> [What to work on]
Answer these from the article on Uganda's fibre optic cable:
(a) Over how many years must Uganda pay back the loan?
(b) How many major towns is the cable network meant to link?
(c) In which month and year did the Project Implementation Unit's concerns about the type of cable come up?

> [Quoted passage]
*****

Uganda Lays Wrong fibre Cable, Experts said


Uganda is laying the wrong fibre optic cable for the national backbone infrastructure, local and international experts have said.

Uganda is using the G652 type whereas it should be using G655 for the kind of data Uganda will need to transmit.

But despite instructions from the Ministry of Information and Communication Technology (ICT) and Parliament to halt the second phase until the technical issues have been resolved, the Chinese company, Huawei Technologies, has refused to stop.

Every day the works continue, the company is using up more of the $106m (sh212b) for what experts say will prove to be a 'white elephant'.

The National Transmission Backbone Infrastructure and related e-Government Infrastructure is a project funded by a concessional loan from the export/import bank (EXIM) of China.

Uganda has to pay back the loan over a period of 20 years.

The Chinese government sourced and recommended Huawei Technologies to carry out the implementation.

There was no tender and according to inside sources, no proper needs assessment study prior to implementation.

One source said a project document from Malawi was simply copied and the word 'Malawi' changed into 'Uganda'.

The project involves building a 2,100 km fibre optic cable network linking 20 major towns, making Internet accessible and affordable to the majority of Ugandans and enabling e-Government.

Ultimately, it is meant to be linked to the submarine cables that have recently arrived at the East African coast and provide faster and cheaper Internet access to Uganda.

The backbone infrastructure is very instrumental for Uganda's development.

It will determine whether the country will catch the ICT train or miss it.

The UN has established that there is a direct link between the spread of Internet and economic growth. The International Telecommunication Union found that every 1% increase in Internet penetration results into a $593 increment to GDP per capita.

Yet, contrary to neighbouring Rwanda, the country might miss the train due to an inadequate network and outdated technology that experts predict will constantly break down.

Questions about the type of cable were raised as far back as June 2009. In a brief to the ICT minister, the Project Implementation Unit recommended a shift from G652 to G655.

It argued that the cable used has Four Wavelength Mixing, a "phenomenon that introduces signal distortion that is extremely difficult to overcome".

It also said the cable has very high levels of chromatic dispersion, "a phenomenon that introduces errors during signal transmission".

More concerns about the type of cable were raised in a document drafted in September by the parliamentary committee on ICT.

The committee found that the bandwidth per fibre was too small. Bandwidth is the amount of traffic the fibre can carry simultaneously.

The G655 has a capacity of transmitting 40 gegabites per second whereas the current one can only transmit 2.5Gb, upgradable to 10Gb.

Experts say this is insufficient for Uganda's current needs. It cannot provide for future growth bearing in mind that other countries, like Rwanda, may tap on the same infrastructure.

*****

> [Data extract]
Calculated properties

Compound, Space group, System, Method, Result
triclinic AgGaCl3Br, P1, "+2% [100] uniaxial strain, lateral dimensions fixed", HSE, avg. NN distance rNN 2.294 Å; shortest Cl–X distance (X in the first shell) 2.193 Å; distance from chlorine to the furthest atom in its first coordination sphere 2.197 Å
orthorhombic In2STe2, Imm2, -, r²SCAN, avg. NN distance rNN 2.582 Å; cell parameter a 4.394 Å; unit-cell edge length b 12.79 Å; mean distance between the In site and its first-shell neighbors 2.421 Å
chalcopyrite ZnSnN2, I-42d, "+1% biaxial strain in the (001) plane, other dimensions held", HSE, avg. NN distance rNN 2.072 Å; shortest N–X distance (X in the first shell) 2.070 Å; distance from nitrogen to the furthest atom in its first coordination sphere 2.079 Å
HgCd2S2Te, P3m1, on the lattice of HgZn2S2Te, r²SCAN, avg. NN distance rNN 2.475 Å; average nearest-neighbor distance at the 4-coordinate Cd site 2.500 Å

*****

> [Answer below]
(a) 20 years
(b) 20
(c) June 2009